**Problem requirements:** Among the lines below, restate word for word only those from the line with "O 7.9 3.842 -3.878" through the line with "La -0.005 4.509 -1.673", with both end lines kept.

**Records shown:**
== == ==

O -7.799 -2.246 8.325
O -15.797 -15.852 8.408
O -7.863 -9.129 8.354
O -9.89 -14.796 9.998
O -11.793 -11.444 10.042
O -13.745 -7.977 9.98
O -7.896 -4.586 10.024
O -17.769 -14.683 10.077
O -13.694 -14.74 10.109
O -15.722 -11.354 10.064
O -17.661 -7.902 10.145
O -9.817 -7.939 10.065
O -11.815 -4.546 10.138
O -15.738 -18.191 10.168
O -7.847 -11.359 10.156
La -11.773 -15.924 10.743
La -17.723 -12.461 10.738
La -13.767 -12.474 10.736
La -15.704 -9.058 10.739
La -11.781 -9.142 10.718
La -13.78 -5.742 10.738
La -9.836 -5.694 10.73
La -7.88 -2.282 10.724
La -15.753 -15.847 10.773
La -9.792 -12.525 10.804
La -7.851 -9.102 10.846
La -17.735 -19.282 10.943
O -17.506 -16.701 12.109
O -10.116 -10.094 12.144
O -15.469 -6.969 12.145
O -8.063 -0.347 12.059
O -15.666 -13.581 12.231
O -17.732 -10.268 12.243
O -13.758 -10.229 12.207
O -11.849 -6.829 12.247
O -7.895 -6.747 12.207
O -9.825 -3.451 12.223

A periodic cell (La23O36Re, charge +3, atomic moments summing to 0.9 μB), relaxed in r2SCAN:
60
Lattice="7.8705 0 -6.1266 -3.9353 6.8161 -6.1266 3.9353 6.8161 6.1266" pbc="T T T"
O 3.974 9.11 -8.512
O 5.946 5.748 -8.421
O 1.909 5.78 -8.328
La 3.935 4.563 -7.718
La 5.917 7.904 -7.529
La 1.96 7.991 -7.532
O 5.566 3.508 -6.34
O 4.03 6.866 -6.168
O 2.087 10.162 -6.161
O 2.063 3.445 -6.134
O 7.833 6.671 -6.084
O 0.019 6.957 -6.06
O 5.823 10.219 -6.143
O 7.914 0.759 -5.763
O 7.928 3.709 -4.783
La 3.948 2.377 -4.718
La -1.9 5.659 -4.675
La 5.894 5.66 -4.71
La 7.911 9.068 -4.658
La 1.986 5.683 -4.59
La 0.045 9.108 -4.617
La 3.96 9.084 -4.53
La 5.836 12.517 -4.548
Re 7.914 2.019 -4.311
O 7.852 11.441 -4.135
O 6.202 1.306 -3.979
O 0 4.557 -4.023
O 3.966 4.605 -3.971
O 5.92 7.916 -4.003
O -2.185 8.106 -3.954
O 2.013 7.954 -3.913
O 3.922 11.382 -3.888
O 4.08 2.247 -2.316
O 6.165 5.613 -2.335
O 7.876 9.076 -2.297
O 0.011 2.299 -2.226
O 9.821 5.641 -2.222
O 1.967 5.661 -2.155
O -0.014 9.016 -2.116
O 3.989 9.063 -2.079
O 1.905 12.59 -1.986
La 4.037 4.537 -1.558
La 5.981 7.912 -1.59
La 9.845 8.033 -1.577
La 2.063 1.308 -1.509
La -0.016 4.543 -1.523
La 2.001 7.909 -1.508
La 0 11.25 -1.513
La 3.922 11.369 -1.47
La 7.935 4.573 -1.277
O 2.494 3.422 -0.111
O 7.958 6.764 0.024
O 1.968 10.253 -0.01
O 3.978 6.663 0.076
La 2.132 5.65 1.436
La 3.978 9.091 1.469
La 5.894 5.756 1.63
O 2.009 7.907 2.081
O 5.95 8.006 2.145
O 4.011 4.523 2.274

A periodic cell (La47O72Re, charge +3, atomic moments summing to 0.9 μB), relaxed in r2SCAN:
120
Lattice="-11.8058 -6.8161 0 0 -13.6322 0 -7.8705 0 12.2532" pbc="T T T"
O -7.931 -13.669 0.04
O -9.829 -10.206 0.021
O -5.88 -10.249 0.03
O -3.867 -6.867 0.029
O -5.908 -3.42 0.014
O -1.94 -3.387 0.014
O -11.792 -13.82 0.084
O -3.84 -13.536 0.107
O -7.951 -6.74 0.114
O -11.794 -19.714 0.408
O -11.792 -16.75 1.384
La -9.747 -14.794 1.408
La -2.033 -7.986 1.405
La -5.889 -14.743 1.517
La -11.794 -11.372 1.503
La -7.874 -11.374 1.511
La -3.965 -11.302 1.486
La -9.765 -7.97 1.498
La -5.906 -7.943 1.518
La -3.917 -4.551 1.493
La -7.82 -4.489 1.468
La -2.012 -1.146 1.492
Re -11.792 -18.443 1.858
O -9.836 -12.537 2.141
O -11.795 -9.023 2.062
O -1.958 -5.725 2.121
O -3.91 -2.26 2.145
O -7.825 -15.873 2.202
O -5.909 -12.482 2.176
O -1.709 -12.331 2.19
O -7.877 -9.094 2.166
O -3.957 -9.054 2.212
O -5.871 -5.678 2.155
O -10.069 -5.521 2.185
O -11.788 -18.174 3.774
O -13.597 -14.883 3.794
O -9.973 -14.877 3.799
O -3.885 -11.387 3.947
O -11.803 -11.336 3.92
O -13.774 -7.888 3.88
O -9.815 -7.899 3.883
O -7.887 -4.573 3.917
O -3.903 -4.546 3.935
O -5.888 -14.758 3.968
O -7.892 -11.386 3.967
O -5.904 -7.955 3.968
La -13.765 -12.556 4.545
La -7.88 -15.912 4.597
La -9.855 -12.552 4.563
La -5.885 -12.482 4.604
La -11.797 -9.053 4.574
La -7.868 -9.105 4.617
La -3.896 -9.078 4.597
La -5.886 -5.678 4.585
La -3.922 -2.274 4.607
La -13.789 -19.321 4.747
La -9.779 -5.694 4.737
La -11.779 -15.891 4.859
O -15.621 -13.679 6.015
O -11.782 -6.735 6.033
O -13.652 -17.072 6.086
O -11.783 -13.719 6.071
O -7.956 -13.72 6.125
O -13.79 -10.162 6.109
O -9.868 -10.18 6.091
O -5.882 -10.228 6.096
O -15.677 -6.802 6.114
O -7.915 -6.78 6.098
O -9.869 -3.451 6.078
O -5.925 -3.41 6.108
La -15.74 -18.187 7.623
La -15.731 -11.334 7.6
La -11.817 -11.316 7.582
La -7.876 -11.349 7.621
La -9.824 -7.972 7.647
La -5.879 -7.987 7.606
La -7.827 -4.581 7.638
La -13.741 -14.732 7.68
La -9.773 -14.707 7.736
La -13.819 -7.957 7.661
La -11.775 -4.54 7.709
La -5.941 -1.124 7.664
O -15.692 -15.899 8.242
O -11.734 -15.877 8.332
O -13.788 -12.476 8.256
O -9.853 -12.452 8.295
O -5.909 -12.495 8.268
O -15.81 -9.072 8.322
O -7.85 -9.088 8.26
O -11.829 -9.05 8.254
O -13.735 -5.68 8.277
O -9.817 -5.684 8.304
O -5.857 -5.705 8.251
O -7.864 -2.326 8.354
O -15.694 -18.206 10.001
O -17.701 -14.78 10.041
O -11.855 -11.356 9.988
O -13.685 -14.716 10.116
O -15.74 -11.348 10.082
O -7.862 -11.324 10.067
O -9.804 -7.962 10.069
O -13.861 -7.919 10.113
O -7.836 -4.621 10.115
O -11.78 -4.536 10.136
O -9.733 -14.683 10.243
O -17.792 -7.888 10.223
La -15.688 -15.917 10.708
La -17.65 -12.544 10.712
La -13.762 -12.448 10.719
La -11.841 -9.083 10.712
La -7.847 -9.085 10.745
La -13.769 -5.661 10.734
La -9.838 -5.724 10.741
La -7.857 -2.403 10.748
La -17.672 -19.189 10.767
La -11.748 -15.878 10.768
La -9.88 -12.337 10.778
La -15.791 -9.078 10.753
O -17.295 -16.988 12.124
O -10.235 -10.17 12.129

A periodic cell (La23O36Re, charge +3, atomic moments summing to 0.9 μB), relaxed in r2SCAN:
60
Lattice="7.8705 0 -6.1266 -3.9353 6.8161 -6.1266 3.9353 6.8161 6.1266" pbc="T T T"
O 3.907 9.261 -8.519
O 1.903 5.842 -8.297
O 5.874 5.682 -8.222
La 3.811 4.662 -7.638
La 5.782 7.988 -7.608
La 1.991 8.092 -7.577
O 3.912 7.043 -6.212
O 5.824 10.18 -6.229
O 2.047 3.49 -6.09
O -0.169 6.9 -6.058
O 7.879 6.759 -5.985
O 6.546 3.224 -5.725
La 3.952 2.303 -4.598
La -2.071 5.669 -4.642
La 1.947 5.663 -4.577
La 6.009 5.798 -4.597
La -0.094 8.991 -4.596
La 7.935 9.118 -4.56
La 5.945 12.602 -4.615
La 3.937 9.117 -4.545
Re 7.862 2.588 -4.392
O 6.36 1.356 -4.105
O -2.52 8.085 -4.078
O -0.039 4.588 -3.983
O 4.044 4.608 -4.032
O 3.981 11.397 -3.975
O 7.896 4.415 -3.867
O 1.934 7.944 -3.935
O 5.941 8.02 -3.886
O 7.789 11.38 -3.881
O 9.824 5.688 -2.27
O -0.098 8.923 -2.255
O 1.957 12.481 -2.266
O 0.044 2.286 -2.236
O 3.925 2.32 -2.18
O 6.015 5.768 -2.178
O 2.003 5.592 -2.095
O 3.923 9.121 -2.078
O 7.997 9.179 -2.023
La 4.11 4.64 -1.569
La -0.024 11.306 -1.559
La 1.909 1.06 -1.502
La -0.024 4.519 -1.504
La 1.953 7.927 -1.503
La 9.963 7.897 -1.469
La 5.966 8.049 -1.464
La 3.898 11.414 -1.536
La 7.95 4.618 -1.347
O -0.01 13.302 -0.212
O 5.992 3.393 -0.101
O 3.962 6.778 -0.012
O 1.84 10.284 0.031
O 8.034 6.871 0.073
O 1.352 3.134 0.423
La 2.005 5.736 1.477
La 5.903 5.687 1.489
La 3.95 9.116 1.494
O 3.919 4.447 2.02
O 5.958 7.979 2.114
O 2.009 7.959 2.168

A periodic cell (La23O36Re, charge +4), relaxed in HSE06:
60
Lattice="7.8705 0 -6.1266 -3.9353 6.8161 -6.1266 3.9353 6.8161 6.1266" pbc="T T T"
O 5.282 8.277 -10.005
O 5.926 5.703 -8.427
O 1.831 5.822 -8.288
La 3.819 4.685 -7.73
La 5.837 7.821 -7.501
La 1.887 8.073 -7.5
O 3.935 9.088 -7.21
O 2.167 3.414 -6.132
O 4.159 6.471 -6.062
O 7.824 6.463 -6.108
O -0.284 7.033 -6.108
O 6.092 10.589 -6.065
O 7.849 0.707 -5.995
O 6.527 3.069 -5.996
Re 7.871 2.271 -4.877
La 3.933 2.242 -4.681
La -1.938 5.693 -4.685
La 2.11 5.565 -4.64
La 6.002 5.694 -4.596
La -0.035 8.994 -4.599
La 3.938 9.089 -4.639
La 7.899 9.271 -4.639
La 5.843 12.57 -4.597
O 0.015 4.584 -4.14
O 4.106 4.484 -3.982
O 2.001 7.892 -4.024
O 5.942 8.009 -4.024
O 3.866 11.364 -4.024
O 7.838 11.538 -3.981
O 6.496 1.51 -3.878
O 7.9 3.842 -3.878
O -0.001 2.272 -2.446
O 3.945 2.24 -2.3
O 9.808 5.687 -2.301
O 2.031 5.551 -2.212
O 6.095 5.724 -2.161
O -0.057 8.898 -2.164
O 7.952 9.209 -2.212
O 1.824 12.508 -2.213
O 3.937 9.088 -2.079
La 1.941 1.161 -1.673
La -0.005 4.509 -1.673
La 9.871 7.963 -1.674
La 4.113 4.573 -1.604
La 2 7.824 -1.583
La 6 8.041 -1.582
La -0.061 11.189 -1.605
La 3.806 11.396 -1.581
La 8.018 4.554 -1.373
O 3.843 6.642 -0.008
O 8.2 6.952 0.021
O 1.862 10.393 -0.005
O 1.363 3.035 0.131
O 5.494 3.388 0.062
La 1.942 5.697 1.444
La 3.934 9.087 1.36
La 5.731 5.615 1.486
O 1.924 7.943 1.985
O 5.931 7.92 1.985
O 3.799 4.426 2.144

A periodic cell (La23O36Re, charge +3, net moment 1 μB), relaxed in HSE06:
60
Lattice="7.8705 0 -6.1266 -3.9353 6.8161 -6.1266 3.9353 6.8161 6.1266" pbc="T T T"
O 3.978 9.094 -8.511
O 5.942 5.743 -8.422
O 1.907 5.78 -8.323
La 3.933 4.558 -7.712
La 5.914 7.902 -7.541
La 1.962 7.996 -7.538
O 5.546 3.52 -6.34
O 4.035 6.874 -6.172
O 2.099 10.158 -6.168
O 5.818 10.214 -6.155
O 2.058 3.443 -6.132
O 7.827 6.659 -6.078
O 0.019 6.961 -6.058
O 7.913 0.777 -5.744
O 7.934 3.67 -4.78
La 3.941 2.383 -4.711
La -1.906 5.648 -4.665
La 5.884 5.668 -4.707
La 7.911 9.066 -4.652
La 1.98 5.686 -4.585
La 0.045 9.104 -4.624
La 3.957 9.086 -4.535
La 5.838 12.518 -4.53
Re 7.916 2.005 -4.297
O 7.848 11.433 -4.129
O 6.212 1.303 -3.971
O -0.003 4.559 -4.016
O 3.959 4.609 -3.973
O 5.916 7.922 -3.999
O -2.193 8.101 -3.953
O 2.013 7.957 -3.92
O 3.923 11.382 -3.889
O 4.076 2.248 -2.316
O 6.165 5.618 -2.335
O 7.875 9.074 -2.298
O 0.01 2.304 -2.216
O 9.828 5.644 -2.224
O 1.965 5.667 -2.16
O -0.014 9.013 -2.129
O 3.988 9.063 -2.09
O 1.905 12.589 -1.99
La 4.038 4.536 -1.561
La 5.976 7.912 -1.597
La 9.84 8.038 -1.58
La 2.068 1.311 -1.512
La -0.021 4.553 -1.528
La 2.002 7.915 -1.527
La 0.002 11.24 -1.529
La 3.921 11.367 -1.479
La 7.941 4.579 -1.277
O 2.518 3.427 -0.118
O 7.973 6.763 0.026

== == ==

**Exercise response:**
O 7.9 3.842 -3.878
O -0.001 2.272 -2.446
O 3.945 2.24 -2.3
O 9.808 5.687 -2.301
O 2.031 5.551 -2.212
O 6.095 5.724 -2.161
O -0.057 8.898 -2.164
O 7.952 9.209 -2.212
O 1.824 12.508 -2.213
O 3.937 9.088 -2.079
La 1.941 1.161 -1.673
La -0.005 4.509 -1.673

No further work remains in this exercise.